The ring adjusts 4 diopters in either direction, with each diopter broken down into
thirds, marked by hash marks on the ring, which also line up the triangle on the
barrel. Thus, if your eyes aren’t equal, if the position of the ring is lost,
you can return to it directly without having to figure it all over again. The various
positions of the ring are even marked by subtle detent positions of the ring. This
is the most sophisticated and well-executed diopter adjustment system we’ve
seen yet. The eyecups are of slightly harder black rubber, and these adjust positionally
with the now nearly ubiquitous helical twist mechanism. In addition to fully out
and in, there are two very stable positions in between marked with solid detents
that showed no tendency to collapse in the field during extensive testing. Once
again, these are well executed.
The rain guard is a pair of loose-fitting plastic cups joined by a flexible bridge
region that very similar to the mechanism used on many binoculars we've tested.
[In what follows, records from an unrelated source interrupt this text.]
Relaxed point defects in ZnGeN2 (Pna21)

Each is one defect in a periodic cell, named by the atoms that it adds and removes. Nearby atoms may have rearranged, and its site needn't be the most stable one. Unless it was free, the lattice is the bulk crystal's, which may come from another functional.

One N vacancy (Ge16N31Zn16, charge -3), loosely relaxed in r2SCAN:
63
Lattice="-5.4467 -6.425 5.1875 5.4467 -6.425 5.1875 -5.4467 6.425 5.1875" pbc="T T T"
Zn -0.491 -0.776 2.615
N -0.371 -3.927 4.484
N -3.123 0.697 4.475
N -3.255 -2.322 4.612
N -0.532 -0.912 4.632
Zn -5 -5.571 5.208
Zn 0.452 -5.643 5.176
Zn -2.306 -3.984 5.203
Zn 3.25 -4.016 5.213
Ge 0.423 -2.406 5.207
Ge -2.321 -0.826 5.2
Zn -5.024 0.773 5.189
Zn -2.28 2.394 5.182
Ge -5.039 4.033 5.2
Ge -5.078 -2.344 5.424
N -2.378 -7.133 7.059
N 3.053 -7.134 7.08
N 0.363 -2.496 7.074
N -2.271 -0.664 7.061
N -5.101 3.959 7.067
N -4.93 -5.6 7.231
N 0.463 -5.517 7.208
N 3.198 -4.132 7.233
N -4.896 0.974 7.204
N -2.205 2.341 7.216
N -2.284 -4.037 7.252
Zn -0.467 -7.258 7.738
Ge -5.78 -3.87 7.715
Zn -5.601 -0.956 7.724
Zn -3.181 -8.832 7.789
Zn 2.231 -8.845 7.8
Ge -3.182 -5.613 7.793
Ge 2.259 -5.603 7.797
Ge -0.48 -3.999 7.785
Zn -3.465 -2.259 7.798
Zn -0.43 -0.785 7.803
Ge -3.133 0.817 7.778
Ge -5.861 2.428 7.799
N -0.354 -10.359 9.601
N -0.558 -7.27 9.703
N -3.097 -5.71 9.666
N -5.859 -3.999 9.724
N -0.367 -3.917 9.653
N -8.519 0.712 9.657
N -3.094 0.715 9.654
N -3.253 -8.743 9.823
N -8.716 -2.312 9.811
N -5.977 -0.907 9.823
N -0.533 -0.88 9.829
N -3.217 -2.345 9.883
Ge -5.037 -2.457 10.339
Ge -2.269 -7.23 10.367
Zn -4.998 -5.643 10.376
Zn -2.265 -4.025 10.387
Ge -7.744 -0.811 10.384
Ge -2.315 -0.807 10.401
N -5.077 -2.513 12.218
N -2.229 -7.177 12.255
N -4.847 -5.575 12.394
N -2.181 -4.117 12.419
Zn -3.141 -8.857 12.957
Ge -3.075 -5.663 12.976
Ge -5.844 -4.045 12.956

One N vacancy (Ge16N31Zn16, charge -1), loosely relaxed in r2SCAN:
63
Lattice="-5.4467 -6.425 5.1875 5.4467 -6.425 5.1875 -5.4467 6.425 5.1875" pbc="T T T"
N -2.075 2.358 2.077
Zn -0.464 -0.801 2.61
N -0.375 -3.938 4.464
N -3.098 0.715 4.479
N -3.264 -2.306 4.609
N -0.537 -0.908 4.647
Zn -5.002 -5.569 5.213
Zn 0.455 -5.645 5.164
Zn -2.302 -3.991 5.168
Zn 3.236 -3.994 5.232
Ge 0.42 -2.416 5.192
Ge -2.323 -0.823 5.201
Zn -5.01 0.817 5.163
Zn -2.3 2.403 5.231
Ge -5.036 4.036 5.191
Ge -5.075 -2.214 5.304
N -2.351 -7.157 7.018
N 3.086 -7.13 7.075
N 0.368 -2.486 7.062
N -2.423 -0.781 7.087
N -5.087 3.913 7.06
N -4.924 -5.577 7.237
N 0.576 -5.473 7.188
N -2.219 -4.112 7.209
N -4.921 0.877 7.214
N -2.199 2.304 7.263
Zn -5.845 -0.911 7.647
Zn -0.436 -7.18 7.7
Zn -3.178 -8.843 7.78
Zn 2.252 -8.827 7.798
Ge -3.154 -5.647 7.768
Ge 2.367 -5.566 7.795
Ge -0.429 -4.008 7.773
Zn -3.337 -2.495 7.802
Zn -0.49 -0.812 7.795
Ge -3.146 0.79 7.806
Ge -5.877 2.39 7.784
Al 4.633 6.243 25.196
Al 7.72 6.239 25.196
N 7.721 -4.458 27.087
N 3.089 -1.782 27.089
N 6.178 -1.784 27.087
N 1.544 0.891 27.09
N 4.634 0.891 27.09
N 7.723 0.891 27.087
N 0.002 3.565 27.089
N 3.089 3.566 27.09
N 6.177 3.565 27.089
N 1.545 6.241 27.087
N 4.633 6.242 27.087
N 0 8.915 27.087

A periodic cell with the fault and a point defect at one site (131 Al, 132 N and 1 Tl atoms), relaxed in r2SCAN:
264
Lattice="9.2651 -5.3492 0 0 10.6984 0 0 0 27.6933" pbc="T T T"
Al 4.633 -2.675 0.016
Al 7.721 -2.674 0.016
Al 0.001 0 0.014
Al 3.089 0 0.014
Al 6.177 0 0.016
Al 1.545 2.674 0.014
Al 4.634 2.675 0.016
Al 7.722 2.675 0.016
Al 0 5.349 0.016
Al 3.089 5.349 0.016
Al 6.177 5.349 0.016
Al 1.545 8.023 0.016
N 4.633 -2.676 1.908
N 7.721 -2.675 1.908
N 0.002 -0.001 1.905
N 3.089 -0.001 1.905
N 6.178 -0.001 1.908
N 1.545 2.673 1.905
N 4.635 2.674 1.908
N 7.723 2.673 1.907
N 0.001 5.347 1.908
N 3.09 5.347 1.908
N 6.178 5.348 1.908
N 1.546 8.022 1.908
Al 6.177 -3.567 2.534
Al 1.545 -0.893 2.531
Al 4.633 -0.892 2.531
Al 7.722 -0.892 2.534
Al 0.001 1.782 2.531
Al 3.09 1.782 2.531
Al 6.179 1.782 2.534
Al 1.546 4.455 2.531
Al 4.635 4.457 2.534
Al 7.723 4.457 2.531
Al 0.001 7.13 2.534
Al 3.09 7.13 2.534
N 6.177 -3.567 4.427
N 4.632 -0.892 4.421
N 7.721 -0.893 4.427
N 0.002 1.781 4.423
N 3.09 1.781 4.423
N 6.18 1.782 4.427
N 1.546 4.452 4.421
N 4.636 4.456 4.427
N 7.726 4.457 4.421
N 0.002 7.128 4.427
N 3.09 7.128 4.427
N 1.546 9.805 4.423
Al 7.723 -4.459 5.049
Al 6.174 -1.783 5.049
Al 1.546 0.889 5.048
Al 4.634 0.89 5.049
Al 0.002 3.564 5.049
Al 3.091 3.563 5.049
Al 6.183 3.567 5.049
Al 1.546 6.233 5.049
Al 0.002 8.913 5.049
Al 3.09 8.913 5.049
Al 7.723 0.889 5.056
Al 4.634 6.239 5.056
N 7.724 -4.457 6.94
N 6.167 -1.779 6.938
N 1.546 0.889 6.939
N 4.634 0.892 6.94
N 0 3.561 6.94
N 3.093 3.561 6.94
N 6.191 3.57 6.938
N 1.546 6.225 6.938
N 0.005 8.912 6.94
N 3.087 8.912 6.94
N 7.723 0.889 6.951
N 4.635 6.238 6.951
Al 7.71 -2.67 7.554
Al 3.091 -0.002 7.563
Al 6.174 0.001 7.574
Al 1.546 2.672 7.563
Al 4.648 2.68 7.554
Al 7.728 2.674 7.574
Al 0.002 5.341 7.574
Al 3.091 5.341 7.574
Al 6.184 5.35 7.574
Al 1.546 8.006 7.554
Al 4.629 8.024 7.574
Al 0.002 10.696 7.563
N 7.692 -2.659 9.432
N 4.666 2.69 9.432
N 1.546 7.986 9.432
N 0.007 0 9.459
N 3.086 0 9.459
N 6.168 0.007 9.469
N 1.546 2.667 9.459
N 7.736 2.677 9.469
N 0 5.333 9.469
N 3.093 5.333 9.469
N 6.189 5.356 9.469
N 4.622 8.026 9.469
Al 9.233 -3.549 10.04
Al 3.125 1.801 10.041
Al 1.546 9.765 10.041
Al 6.168 -3.558 10.093
Al 4.626 -0.889 10.099
Al 7.709 -0.89 10.093
Al 6.189 1.791 10.093
Al 1.546 4.445 10.1
Al 4.648 4.46 10.093
Al 7.732 4.461 10.1
Al 0.005 7.116 10.093
Al 3.087 7.116 10.093
N 9.047 -3.441 11.892
N 3.308 1.908 11.892
N 1.545 9.553 11.892
N 4.621 -0.885 12
N 7.689 -0.867 11.99
N 9.261 1.741 11.99
N 6.216 1.798 11.99
N 1.546 4.442 12
N 4.666 4.482 11.99
N 7.735 4.464 12
N 3.094 7.09 11.99
N 6.139 7.147 11.989
Al 6.167 -1.778 12.622
Al 9.228 -1.741 12.619
Tl 1.545 0.891 12.611
Al 4.69 0.902 12.619
Al 7.722 0.891 12.624
Al 9.249 3.511 12.619
Al 3.128 3.608 12.619
Al 6.189 3.572 12.623
Al 1.545 6.227 12.623
Al 4.633 6.24 12.624
Al 7.666 6.251 12.619
Al 3.107 8.86 12.619
N 7.721 -4.45 14.509
N 6.171 -1.779 14.511
N 9.259 -1.786 14.509
N 4.632 0.899 14.509
N 7.721 0.892 14.511
N 3.094 3.563 14.509
N 6.182 3.57 14.511
N 1.544 6.235 14.511
N 4.632 6.242 14.511
N 0.006 8.913 14.509
N 3.082 8.913 14.509
N 1.544 0.892 14.778
Al 6.172 -3.562 15.131
Al 4.626 -0.887 15.129
Al 7.715 -0.888 15.131
Al 6.181 1.787 15.131
Al 1.544 4.451 15.129
Al 4.638 4.461 15.131
Al 7.727 4.462 15.129
Al 0 7.127 15.131
Al 3.087 7.127 15.131
Al 9.236 -3.549 15.189
Al 3.117 1.8 15.189
Al 1.544 9.774 15.189
N 6.173 -3.564 17.016
N 4.629 -0.888 17.017
N 7.718 -0.888 17.016
N 6.179 1.786 17.016
N 9.264 1.782 17.016
N 1.543 4.456 17.017
N 4.634 4.461 17.016
N 7.723 4.461 17.017
N 3.088 7.132 17.016
N 9.245 -3.553 17.06
N 3.107 1.796 17.06
N 1.543 9.786 17.06
Al 6.175 -1.781 17.633
Al 1.543 0.894 17.632
Al 4.641 0.892 17.65
Al 7.72 0.894 17.634
Al 3.091 3.577 17.65
Al 6.177 3.569 17.633
Al 1.543 6.242 17.633
Al 4.632 6.243 17.634
Al 7.71 6.241 17.65
Al 3.093 8.909 17.65
Al 9.261 -1.772 17.65
Al 9.258 3.56 17.65
N 3.092 -1.783 19.538
N 6.178 -1.782 19.527
N 9.264 -1.775 19.538
N 1.543 0.894 19.532
N 4.636 0.891 19.539
N 7.72 0.894 19.528
N 3.087 3.574 19.538
N 6.174 3.568 19.527
N 9.259 3.566 19.538
N 1.543 6.245 19.527
N 4.631 6.243 19.528
N 7.715 6.24 19.538
Al 9.264 -5.347 20.158
Al 4.635 -2.674 20.16
Al 7.721 -2.672 20.159
Al 3.087 0.002 20.158
Al 6.179 0 20.16
Al 1.543 2.677 20.158
Al 4.631 2.677 20.158
Al 7.716 2.676 20.159
Al 6.173 5.349 20.16
Al 0 5.356 20.16
Al 3.087 5.356 20.16
Al 1.543 8.027 20.158
N 9.264 -5.347 22.051
N 4.634 -2.673 22.051
N 7.72 -2.673 22.051
N 3.088 0.002 22.051
N 6.178 0.001 22.051
N 1.543 2.677 22.051
N 4.632 2.676 22.05
N 7.718 2.676 22.051
N 6.174 5.35 22.051
N 0 5.353 22.051
N 3.087 5.353 22.051
N 1.543 8.026 22.05
Al 6.177 -3.565 22.677
Al 1.543 -0.889 22.676
Al 4.632 -0.89 22.676
Al 7.721 -0.89 22.677
Al 0 1.785 22.676
Al 3.087 1.785 22.676
Al 6.175 1.784 22.677
Al 9.264 1.786 22.677
Al 1.543 4.46 22.676
Al 4.631 4.459 22.677
Al 7.72 4.459 22.676
Al 3.088 7.135 22.677
N 6.177 -3.565 24.568
N 1.544 -0.89 24.567
N 4.632 -0.89 24.568
N 7.721 -0.89 24.568
N 0 1.785 24.568
N 3.088 1.784 24.567
N 6.176 1.784 24.568
N 1.544 4.459 24.568
N 4.632 4.459 24.568
N 7.72 4.459 24.568
N 0 7.134 24.568
N 3.088 7.134 24.568
Al 7.721 -4.457 25.193
Al 3.088 -1.782 25.193
Al 6.177 -1.782 25.193
Al 1.544 0.893 25.192
Al 4.632 0.893 25.193
Al 7.721 0.893 25.193
Al 0 3.567 25.193
Al 3.088 3.567 25.193
Al 6.176 3.567 25.193
Al 1.544 6.242 25.193
Al 4.632 6.242 25.193
Al 0 8.917 25.193
N 7.721 -4.457 27.084
N 3.089 -1.783 27.084
N 6.177 -1.783 27.085
N 1.545 0.892 27.083
N 4.633 0.892 27.084
N 7.721 0.892 27.084
N 0 3.566 27.084
N 3.089 3.566 27.084
N 6.178 3.566 27.084
N 1.545 6.24 27.084
N 4.633 6.241 27.084
N 0.001 8.915 27.084

A periodic cell with the fault and a point defect at one site (131 Al, 132 N and 1 Tl atoms), relaxed in r2SCAN:
264
Lattice="9.2651 -5.3492 0 0 10.6984 0 0 0 27.6933" pbc="T T T"
Al 4.636 -2.676 0.023
Al 7.725 -2.676 0.026
Al 0.001 -0.001 0.026
Al 3.09 -0.001 0.026
Al 6.18 -0.002 0.023
Al 1.546 2.675 0.026
Al 4.632 2.673 0.026
Al 7.721 2.673 0.023
Al 6.177 5.347 0.023
Al 0.002 5.35 0.023
Al 3.09 5.35 0.023
Al 1.546 8.026 0.026
N 4.635 -2.676 1.915
N 7.723 -2.676 1.917
N 0.001 -0.001 1.917
N 3.09 -0.001 1.917
N 6.179 -0.002 1.915
N 1.545 2.674 1.917
N 4.633 2.673 1.917
N 7.721 2.673 1.915
N 0.001 5.349 1.915
N 3.089 5.349 1.915
N 6.177 5.348 1.915
N 1.545 8.024 1.917
Al 6.178 -3.568 2.541
Al 1.545 -0.892 2.543
Al 4.634 -0.893 2.541
Al 7.723 -0.893 2.541
Al 0.002 1.782 2.543
Al 3.089 1.782 2.543
Al 6.177 1.781 2.541
Al 1.545 4.458 2.541
Al 4.633 4.457 2.541
Al 7.721 4.456 2.541
Al 0.001 7.132 2.541
Al 3.09 7.132 2.541
N 1.545 -0.892 4.434
N 4.634 -0.893 4.432
N 7.722 -0.893 4.432
N 0.001 1.782 4.434
N 3.089 1.782 4.434
N 6.177 1.781 4.432
N 1.545 4.457 4.433
N 4.632 4.456 4.432
N 7.721 4.456 4.433
N 0 7.132 4.432
N 3.089 7.132 4.432
N 6.178 7.131 4.432
Al 3.089 -1.784 5.058
Al 6.178 -1.785 5.057
Al 1.545 0.89 5.059
Al 4.633 0.89 5.058
Al 7.721 0.89 5.057
Al 0.001 3.565 5.058
Al 3.088 3.565 5.058
Al 6.176 3.564 5.057
Al 1.545 6.241 5.057
Al 4.633 6.24 5.056
Al 7.722 6.239 5.058
Al 0 8.915 5.058
N 3.089 -1.784 6.949
N 6.178 -1.785 6.948
N 4.632 0.889 6.949
N 7.721 0.89 6.947
N 0.001 3.564 6.949
N 3.088 3.564 6.949
N 6.176 3.564 6.948
N 1.544 6.24 6.948
N 4.633 6.239 6.946
N 7.721 6.239 6.949
N 0 8.914 6.949
N 1.544 0.89 6.95
Al 7.722 -2.677 7.574
Al 3.088 -0.001 7.575
Al 6.177 -0.002 7.572
Al 1.544 2.673 7.575
Al 4.632 2.672 7.574
Al 7.721 2.673 7.572
Al 0 5.348 7.572
Al 3.089 5.348 7.571
Al 6.176 5.347 7.572
Al 1.544 8.023 7.574
Al 4.633 8.022 7.572
Al 0 10.697 7.575
N 7.722 -2.677 9.466
N 3.088 -0.001 9.467
N 6.177 -0.001 9.462
N 9.264 -0.002 9.462
N 1.544 2.673 9.467
N 4.631 2.672 9.466
N 7.721 2.672 9.462
N 3.089 5.348 9.461
N 6.176 5.348 9.462
N 1.544 8.024 9.466
N 4.632 8.022 9.462
N 0 10.697 9.467
Al 1.544 -0.892 10.094
Al 4.634 -0.894 10.086
Al 7.72 -0.892 10.088
Al 0.001 1.781 10.094
Al 3.087 1.781 10.094
Al 6.178 1.782 10.088
Al 1.544 4.458 10.086
Al 4.633 4.457 10.088
Al 7.719 4.455 10.086
Al 0 7.129 10.088
Al 3.088 7.129 10.088
Al 6.175 7.131 10.088
N 4.636 -0.895 11.975
N 7.717 -0.891 11.978
N 0 1.782 11.99
N 3.088 1.782 11.99
N 6.179 1.783 11.978
N 1.544 4.461 11.975
N 4.635 4.458 11.978
N 7.716 4.454 11.975
N -0.001 7.128 11.978
N 3.088 7.128 11.978
N 6.173 7.133 11.978
N 1.543 9.806 11.99
Al 6.178 -1.785 12.611
Al 9.264 -1.775 12.599
Al 1.544 0.89 12.62
Al 4.64 0.886 12.6
Al 7.72 0.89 12.609
Al 3.088 3.574 12.6
Al 6.174 3.564 12.611
Al 9.257 3.56 12.6
Al 1.544 6.241 12.611
Al 4.632 6.239 12.609
Al 7.712 6.235 12.6
Al 3.095 8.909 12.599
N 6.179 -1.786 14.497
N 9.263 -1.765 14.476
N 1.544 0.891 14.52
N 4.649 0.882 14.476
N 7.72 0.891 14.49
N 3.089 3.584 14.476
N 6.173 3.563 14.497
N 9.249 3.555 14.476
N 1.544 6.244 14.497
N 4.632 6.24 14.49
N 7.704 6.231 14.476
N 3.103 8.904 14.475
Al 9.232 -3.548 15.071
Al 4.633 -0.893 15.109
Al 7.718 -0.887 15.115
Al 3.121 1.801 15.071
Al 6.182 1.781 15.115
Al 9.261 1.777 15.115
Al 1.544 4.458 15.109
Al 4.634 4.463 15.115
Al 7.719 4.456 15.109
Al 3.092 7.127 15.115
Al 6.17 7.131 15.115
Al 1.544 9.768 15.071
N 9.054 -3.445 16.921
N 3.299 1.904 16.921
N 1.544 9.564 16.921
N 4.626 -0.888 17.001
N 7.696 -0.866 17.002
N 9.255 1.748 17.003
N 6.211 1.792 17.002
N 1.544 4.45 17.002
N 4.658 4.483 17.003
N 7.727 4.461 17.002
N 3.098 7.097 17.002
N 6.142 7.141 17.002
Al 6.172 -1.781 17.619
Al 9.236 -1.737 17.623
Al 4.687 0.894 17.623
Al 7.721 0.891 17.629
Al 9.24 3.517 17.623
Al 3.118 3.612 17.624
Al 6.181 3.568 17.619
Al 1.544 6.235 17.619
Al 4.632 6.24 17.629
Al 7.666 6.243 17.623
Al 3.113 8.867 17.623
Tl 1.544 0.891 17.672
N 3.095 -1.781 19.525
N 6.181 -1.786 19.519
N 4.634 0.885 19.525
N 7.722 0.892 19.527
N 0.005 3.57 19.525
N 3.084 3.57 19.525
N 6.173 3.564 19.519
N 9.26 3.568 19.525
N 1.545 6.245 19.519
N 4.633 6.241 19.527
N 7.72 6.235 19.525
N 1.545 0.891 19.828
Al 7.726 -2.677 20.15
Al 4.629 2.672 20.15
Al 1.545 8.029 20.15
Al 4.64 -2.677 20.155
Al 3.122 -0.019 20.217
Al 6.183 -0.005 20.155
Al 1.545 2.713 20.217
Al 7.715 2.673 20.155
Al 6.172 5.344 20.155
Al 9.232 5.33 20.217
Al 0.002 5.356 20.155
Al 3.087 5.356 20.155
N 4.64 -2.676 22.049
N 7.727 -2.677 22.046
N 6.182 -0.005 22.049
N 4.629 2.672 22.046
N 7.716 2.673 22.049
N 6.174 5.344 22.049
N 0.003 5.355 22.049
N 3.087 5.355 22.049
N 1.545 8.029 22.046
N 3.11 -0.012 22.099
N 1.545 2.699 22.099
N 9.246 5.337 22.099
Al 1.545 -0.892 22.694
Al 4.649 -0.901 22.698
Al 7.728 -0.893 22.676
Al 0.001 1.783 22.694
Al 3.09 1.783 22.694
Al 6.174 1.779 22.676
Al 7.706 4.449 22.698
Al 1.545 4.476 22.698
Al 4.628 4.456 22.676
Al 0 7.138 22.676
Al 3.091 7.138 22.676
Al 6.182 7.128 22.676
N 6.181 -3.569 24.569
N 1.546 -0.893 24.584
N 4.643 -0.897 24.585
N 7.726 -0.893 24.569
N 0 1.783 24.584
N 3.091 1.783 24.584
N 6.176 1.78 24.569
N 1.546 4.467 24.585
N 4.631 4.456 24.569
N 7.714 4.452 24.585
N 0.001 7.135 24.569
N 3.091 7.135 24.569
Al 3.093 -1.783 25.203
Al 6.185 -1.787 25.202
Al 1.546 0.891 25.206
Al 4.635 0.889 25.203
Al 7.722 0.891 25.195
Al 0.003 3.568 25.203
Al 3.088 3.568 25.203
Al 6.171 3.562 25.202
Al 9.264 3.566 25.203
Al 1.546 6.249 25.202
Al 4.634 6.24 25.195
Al 7.722 6.238 25.203
N 3.091 -1.784 27.094
N 6.182 -1.786 27.092
N 1.546 0.891 27.096
N 4.635 0.89 27.094
N 7.722 0.891 27.087
N 0.002 3.567 27.094
N 3.089 3.567 27.094
N 6.175 3.563 27.092
N 1.546 6.244 27.092
N 4.634 6.24 27.087
N 7.722 6.239 27.094
N 0 8.915 27.094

The strap threads through a bracket on the left side; the right bracket is gapped
so the guard can be slipped onto or off the strap at will. The rain guard fits snugly
on the oculars and does not dislodge easily, while at the same time, it is easy
to put in place. This is basically as good a rain guard system as we've seen. The
lens caps are soft rubber caps that fit snugly into the armored ends of the barrels
with flanges that are long enough so they don’t come out easily, but fit loosely
enough that they are not a struggle to put in place. Each cap is attached to a long
rubber tether that allows it to swing down out of the field of view. The tethers
attach to a screw-in plate on the hinge between the barrels. For once, someone made
the tethers long enough and heavy enough that it takes quite a breeze to blow them
to the point where they occlude the view. Of all the tethered lens caps we’ve
seen, these are about the best executed so far. This aspect of the design was very
well engineered. Unfortunately, Alpen really fell down with the strap, which while
adequately padded, was way too short. We talked with the design team on this and
that was the first thing they apologized for! But seriously, we would strongly recommend
that you substitute a harness-type strap for this binocular anyway, so don’t
take this criticism too seriously. In fact, Alpen is even considering supplying
a harness-type strap with the Rainier as a standard feature, a move we would heartily
applaud. The faux leather case is quite nice, with a Velcro-closing flap, an outer
pocket and enough room in it that the binocular still fits even if the eyecups are
We are favorably impressed with the Alpen Rainiers. At the beginning, we asked how
one designs a brand-new high-end binocular. Alpen’s answer to that is you
give a little bit more of everything than expected: with better than average performance
in almost every category at a price below $1000. The Rainiers are a solid, durable
binocular, backed by Alpen’s lifetime warranty which basically covers all
manufacturing defects for the lifetime of the optic. Officially, that’s as
far as it goes. Unofficially, Alpen is a company that prides itself on customer
service and is willing to work with customers to ensure their satisfaction. If you
have a problem with these, they will strive to help you with them. When we first
started handling these, we were impressed with the image quality, but put off by
the weight. The more we tested them, however, the better we liked them. It will
be interesting to see how birders receive these.